* _Goal of the exercise_: Using the text below on Aleister Crowley's influence and writings, explain in one to three sentences why his Thelemic interpolation of the Tao Te Ching was based on earlier English translations.

The Italian historian of esotericism Giordano Berti, in his book Tarocchi Aleister Crowley (1998) quotes a number of literary works and films inspired by Crowley's life and legends. Some of the films are The Magician (1926) by Rex Ingram, based upon the eponymous book written by William Somerset Maugham (1908); Night of the Demon (1957) by Jacques Tourneur, based on a novel of M. R. James.

The Beatles featured Crowley on the front cover of their eighth album Sgt. Pepper's Lonely Hearts Club Band. He's the second cut-out on the first row. Crowley has been influential to many heavy metal bands.

Influence

"Crowley has been influential to filmmakers Kenneth Anger (Alfred Kinsey visited the defunct Abbey of Thelema in Cefalu with Kenneth Anger somewhere in the 1950s) and Donald Cammell (Cammell's father, Charles Richard Cammell, knew him and wrote a book about him). Crowley also had a wider influence in British popular culture. He was included as one of the figures on the cover art of The Beatles' album Sgt. Pepper's Lonely Hearts Club Band (1967), and his motto of "Do What Thou Wilt" was inscribed on the vinyl of Led Zeppelin's album Led Zeppelin III (1970). Led Zeppelin co-founder Jimmy Page bought Boleskine in 1971, and part of the band's film The Song Remains the Same was filmed in the grounds. He sold it in 1992. David Bowie made reference to Crowley in the lyrics of his song "Quicksand" (1971). Additionally, the character of Boris Karloff in The Black Cat (1934) was based on Crowley."

Writings

Crowley was a highly prolific writer, not only on the topic of Thelema and magick, but on philosophy, politics, and culture. The poems and plays written in his twenties and found in his Collected Works of Aleister Crowley 1905-1907 were alone enough to substantiate a common writer's career. He left behind a countless number of personal letters and daily journal entries. He self-published many of his books, expending the majority of his inheritance to disseminate his views.

Within the subject of occultism Crowley wrote widely, penning commentaries on magick, divinatory tarot, Yoga, Qabalah, astrology, and numerous other subjects. He also wrote a Thelemic interpolation of the Tao Te Ching, based on earlier English translations since he knew little or no Chinese. Like the Golden Dawn mystics before him, Crowley evidently sought to comprehend the entire human religious and mystical experience in a single philosophy.

Some of his most influential books include:

He also edited and produced a series of publications in book form called The Equinox (subtitled "The Review of Scientific Illuminism"), which served as the voice of his magical order, the A∴A∴. Although the entire set is influential and remains one of the definitive works on occultism, some of the more notable issues are:

  • III:1, "The Blue Equinox" (largely regarding the structure of OTO)
  • III:2, The Gospel According to St. Bernard Shaw and other papers (proof copy only)
  • III:3, The Equinox of the Gods (covering the events leading up to the writing of Liber Legis)

* _Extracted records_:
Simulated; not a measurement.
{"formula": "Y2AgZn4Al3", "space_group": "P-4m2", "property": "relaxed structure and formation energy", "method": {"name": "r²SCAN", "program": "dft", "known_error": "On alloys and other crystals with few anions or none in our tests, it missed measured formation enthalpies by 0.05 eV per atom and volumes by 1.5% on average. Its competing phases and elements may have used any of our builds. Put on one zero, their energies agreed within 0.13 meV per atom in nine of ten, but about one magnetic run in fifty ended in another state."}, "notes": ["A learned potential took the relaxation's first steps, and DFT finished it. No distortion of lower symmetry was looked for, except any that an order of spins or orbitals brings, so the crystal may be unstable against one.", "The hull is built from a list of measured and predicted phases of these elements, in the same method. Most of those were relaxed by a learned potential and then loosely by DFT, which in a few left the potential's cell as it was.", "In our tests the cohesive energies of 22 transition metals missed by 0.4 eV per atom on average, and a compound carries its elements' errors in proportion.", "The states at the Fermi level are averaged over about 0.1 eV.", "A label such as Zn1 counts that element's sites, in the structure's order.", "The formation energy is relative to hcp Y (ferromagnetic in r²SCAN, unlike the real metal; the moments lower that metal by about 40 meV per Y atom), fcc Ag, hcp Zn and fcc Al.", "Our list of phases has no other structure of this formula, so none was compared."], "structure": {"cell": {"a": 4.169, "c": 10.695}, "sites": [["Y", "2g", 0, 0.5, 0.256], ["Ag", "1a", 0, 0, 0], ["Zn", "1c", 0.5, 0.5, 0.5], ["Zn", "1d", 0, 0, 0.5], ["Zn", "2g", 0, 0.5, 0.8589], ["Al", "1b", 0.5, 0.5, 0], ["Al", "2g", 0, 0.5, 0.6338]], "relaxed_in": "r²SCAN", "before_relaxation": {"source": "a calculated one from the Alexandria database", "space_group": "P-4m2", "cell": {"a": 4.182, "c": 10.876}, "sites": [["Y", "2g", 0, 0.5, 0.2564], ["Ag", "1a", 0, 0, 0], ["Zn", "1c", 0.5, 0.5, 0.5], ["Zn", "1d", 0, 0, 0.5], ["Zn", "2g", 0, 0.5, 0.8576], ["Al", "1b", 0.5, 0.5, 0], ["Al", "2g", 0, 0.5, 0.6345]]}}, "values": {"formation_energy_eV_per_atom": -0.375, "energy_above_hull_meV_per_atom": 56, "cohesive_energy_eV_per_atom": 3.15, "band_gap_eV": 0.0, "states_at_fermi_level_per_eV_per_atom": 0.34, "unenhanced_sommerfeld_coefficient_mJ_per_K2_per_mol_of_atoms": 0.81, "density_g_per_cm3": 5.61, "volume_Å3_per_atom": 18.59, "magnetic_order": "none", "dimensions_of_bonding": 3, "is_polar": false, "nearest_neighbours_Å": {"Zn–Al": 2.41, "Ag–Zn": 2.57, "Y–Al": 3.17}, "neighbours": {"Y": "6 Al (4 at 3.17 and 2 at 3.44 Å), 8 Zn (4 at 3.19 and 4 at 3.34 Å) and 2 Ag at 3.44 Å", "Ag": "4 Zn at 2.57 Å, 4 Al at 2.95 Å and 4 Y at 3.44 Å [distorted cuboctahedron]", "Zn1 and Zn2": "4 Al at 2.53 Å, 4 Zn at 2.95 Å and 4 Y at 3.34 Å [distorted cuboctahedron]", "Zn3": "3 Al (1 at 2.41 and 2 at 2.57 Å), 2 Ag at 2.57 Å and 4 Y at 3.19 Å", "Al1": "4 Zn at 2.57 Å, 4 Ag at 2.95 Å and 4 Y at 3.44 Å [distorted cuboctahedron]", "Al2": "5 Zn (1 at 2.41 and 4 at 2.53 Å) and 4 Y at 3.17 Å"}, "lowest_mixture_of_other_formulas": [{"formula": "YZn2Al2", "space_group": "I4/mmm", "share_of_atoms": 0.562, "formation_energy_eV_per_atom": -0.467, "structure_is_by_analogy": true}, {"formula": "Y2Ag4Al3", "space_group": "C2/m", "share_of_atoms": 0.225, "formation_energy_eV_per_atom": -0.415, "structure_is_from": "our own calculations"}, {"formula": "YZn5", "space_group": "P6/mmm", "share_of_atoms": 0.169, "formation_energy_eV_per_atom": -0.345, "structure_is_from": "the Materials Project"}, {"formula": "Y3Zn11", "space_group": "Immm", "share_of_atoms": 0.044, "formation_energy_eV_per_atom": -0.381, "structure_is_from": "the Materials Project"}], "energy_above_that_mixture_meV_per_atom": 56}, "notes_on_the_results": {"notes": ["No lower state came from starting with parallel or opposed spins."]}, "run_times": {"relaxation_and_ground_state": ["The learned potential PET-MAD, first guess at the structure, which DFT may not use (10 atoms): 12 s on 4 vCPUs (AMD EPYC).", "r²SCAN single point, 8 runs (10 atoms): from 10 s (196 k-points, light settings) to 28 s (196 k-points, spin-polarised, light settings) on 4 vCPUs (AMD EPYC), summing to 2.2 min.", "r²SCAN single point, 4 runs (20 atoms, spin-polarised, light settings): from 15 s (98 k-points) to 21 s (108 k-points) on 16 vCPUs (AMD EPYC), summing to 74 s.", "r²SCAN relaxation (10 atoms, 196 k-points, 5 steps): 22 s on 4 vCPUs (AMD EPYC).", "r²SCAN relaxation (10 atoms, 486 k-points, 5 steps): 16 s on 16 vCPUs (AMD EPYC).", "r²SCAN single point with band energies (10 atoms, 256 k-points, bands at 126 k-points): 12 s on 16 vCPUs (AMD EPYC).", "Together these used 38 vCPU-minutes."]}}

...

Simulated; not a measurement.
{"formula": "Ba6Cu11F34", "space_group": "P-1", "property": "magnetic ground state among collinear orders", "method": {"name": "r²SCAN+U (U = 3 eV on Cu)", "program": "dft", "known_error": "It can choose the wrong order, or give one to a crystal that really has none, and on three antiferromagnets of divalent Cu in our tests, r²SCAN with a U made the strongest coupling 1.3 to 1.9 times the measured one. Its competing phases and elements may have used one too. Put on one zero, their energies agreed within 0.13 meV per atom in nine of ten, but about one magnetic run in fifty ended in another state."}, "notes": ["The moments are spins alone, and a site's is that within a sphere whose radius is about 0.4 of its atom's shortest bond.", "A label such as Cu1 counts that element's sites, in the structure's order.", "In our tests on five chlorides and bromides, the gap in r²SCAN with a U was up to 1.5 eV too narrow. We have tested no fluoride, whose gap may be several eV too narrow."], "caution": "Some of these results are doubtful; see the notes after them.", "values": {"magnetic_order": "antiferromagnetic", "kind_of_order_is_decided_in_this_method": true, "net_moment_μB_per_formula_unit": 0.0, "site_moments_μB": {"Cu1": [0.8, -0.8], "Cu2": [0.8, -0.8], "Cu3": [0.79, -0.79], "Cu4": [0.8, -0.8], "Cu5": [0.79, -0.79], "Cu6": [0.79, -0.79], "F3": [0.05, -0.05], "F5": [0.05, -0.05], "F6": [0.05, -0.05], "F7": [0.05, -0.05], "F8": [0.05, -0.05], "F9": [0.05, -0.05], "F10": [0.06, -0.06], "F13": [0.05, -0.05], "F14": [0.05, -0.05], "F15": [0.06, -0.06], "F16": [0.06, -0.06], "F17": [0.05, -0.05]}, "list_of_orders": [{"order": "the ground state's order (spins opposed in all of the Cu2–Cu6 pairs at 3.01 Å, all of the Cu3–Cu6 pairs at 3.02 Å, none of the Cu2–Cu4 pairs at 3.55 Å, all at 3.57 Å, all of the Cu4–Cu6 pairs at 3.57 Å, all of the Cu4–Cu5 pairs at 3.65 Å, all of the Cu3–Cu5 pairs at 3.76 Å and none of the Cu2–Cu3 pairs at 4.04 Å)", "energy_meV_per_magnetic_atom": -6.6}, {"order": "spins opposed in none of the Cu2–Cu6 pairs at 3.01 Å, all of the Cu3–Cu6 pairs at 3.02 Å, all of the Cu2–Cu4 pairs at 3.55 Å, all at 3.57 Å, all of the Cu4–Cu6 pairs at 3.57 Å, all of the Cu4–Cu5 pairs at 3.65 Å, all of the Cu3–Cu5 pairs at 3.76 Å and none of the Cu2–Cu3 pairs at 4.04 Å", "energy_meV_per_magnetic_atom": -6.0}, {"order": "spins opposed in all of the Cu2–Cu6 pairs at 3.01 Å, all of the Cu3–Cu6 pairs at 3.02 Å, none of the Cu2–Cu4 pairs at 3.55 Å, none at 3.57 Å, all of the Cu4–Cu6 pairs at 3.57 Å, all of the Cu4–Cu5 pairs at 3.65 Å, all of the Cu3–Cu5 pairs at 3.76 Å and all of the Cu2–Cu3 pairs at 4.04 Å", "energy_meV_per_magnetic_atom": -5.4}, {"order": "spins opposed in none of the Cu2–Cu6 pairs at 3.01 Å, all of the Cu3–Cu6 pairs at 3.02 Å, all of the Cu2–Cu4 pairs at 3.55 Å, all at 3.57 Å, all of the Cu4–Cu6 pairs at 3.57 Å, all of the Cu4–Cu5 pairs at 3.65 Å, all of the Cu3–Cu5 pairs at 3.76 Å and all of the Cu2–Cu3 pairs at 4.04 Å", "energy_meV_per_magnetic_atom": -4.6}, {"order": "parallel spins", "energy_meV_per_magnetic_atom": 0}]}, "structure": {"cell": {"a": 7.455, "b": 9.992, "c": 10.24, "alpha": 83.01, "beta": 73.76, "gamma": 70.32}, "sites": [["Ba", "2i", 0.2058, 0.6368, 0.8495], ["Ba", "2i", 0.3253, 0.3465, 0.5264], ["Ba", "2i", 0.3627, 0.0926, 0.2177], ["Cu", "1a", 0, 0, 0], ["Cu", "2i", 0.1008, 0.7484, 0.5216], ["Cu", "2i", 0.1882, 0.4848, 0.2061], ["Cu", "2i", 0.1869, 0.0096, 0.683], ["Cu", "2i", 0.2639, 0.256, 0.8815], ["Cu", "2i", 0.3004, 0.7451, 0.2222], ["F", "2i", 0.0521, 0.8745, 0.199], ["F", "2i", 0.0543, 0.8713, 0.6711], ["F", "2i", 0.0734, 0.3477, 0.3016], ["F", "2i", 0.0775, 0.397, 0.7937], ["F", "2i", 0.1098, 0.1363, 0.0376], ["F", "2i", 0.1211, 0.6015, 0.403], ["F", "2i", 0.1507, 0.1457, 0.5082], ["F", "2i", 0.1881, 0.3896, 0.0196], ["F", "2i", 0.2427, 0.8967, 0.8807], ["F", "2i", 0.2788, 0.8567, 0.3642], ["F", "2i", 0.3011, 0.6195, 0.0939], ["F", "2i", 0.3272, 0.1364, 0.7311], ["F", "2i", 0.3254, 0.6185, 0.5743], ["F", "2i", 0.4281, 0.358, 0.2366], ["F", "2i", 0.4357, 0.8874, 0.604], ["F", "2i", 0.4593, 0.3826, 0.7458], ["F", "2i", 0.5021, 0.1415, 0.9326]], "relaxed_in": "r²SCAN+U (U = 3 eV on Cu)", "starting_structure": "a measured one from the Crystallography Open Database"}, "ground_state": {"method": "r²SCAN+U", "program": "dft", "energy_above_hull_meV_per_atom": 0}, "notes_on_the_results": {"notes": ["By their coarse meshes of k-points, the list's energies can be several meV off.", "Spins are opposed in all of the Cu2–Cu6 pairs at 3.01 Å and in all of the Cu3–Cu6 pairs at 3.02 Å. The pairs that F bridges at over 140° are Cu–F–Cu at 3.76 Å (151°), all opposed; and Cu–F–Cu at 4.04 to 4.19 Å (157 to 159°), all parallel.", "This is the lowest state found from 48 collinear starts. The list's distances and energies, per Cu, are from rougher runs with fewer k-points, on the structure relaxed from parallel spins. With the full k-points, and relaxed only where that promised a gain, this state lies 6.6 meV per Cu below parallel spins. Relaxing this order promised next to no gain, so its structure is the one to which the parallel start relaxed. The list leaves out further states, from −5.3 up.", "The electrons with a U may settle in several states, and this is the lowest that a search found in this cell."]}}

* _Written solution_: Crowley knew little or no Chinese, so he based his Thelemic interpolation of the Tao Te Ching on English translations that already existed.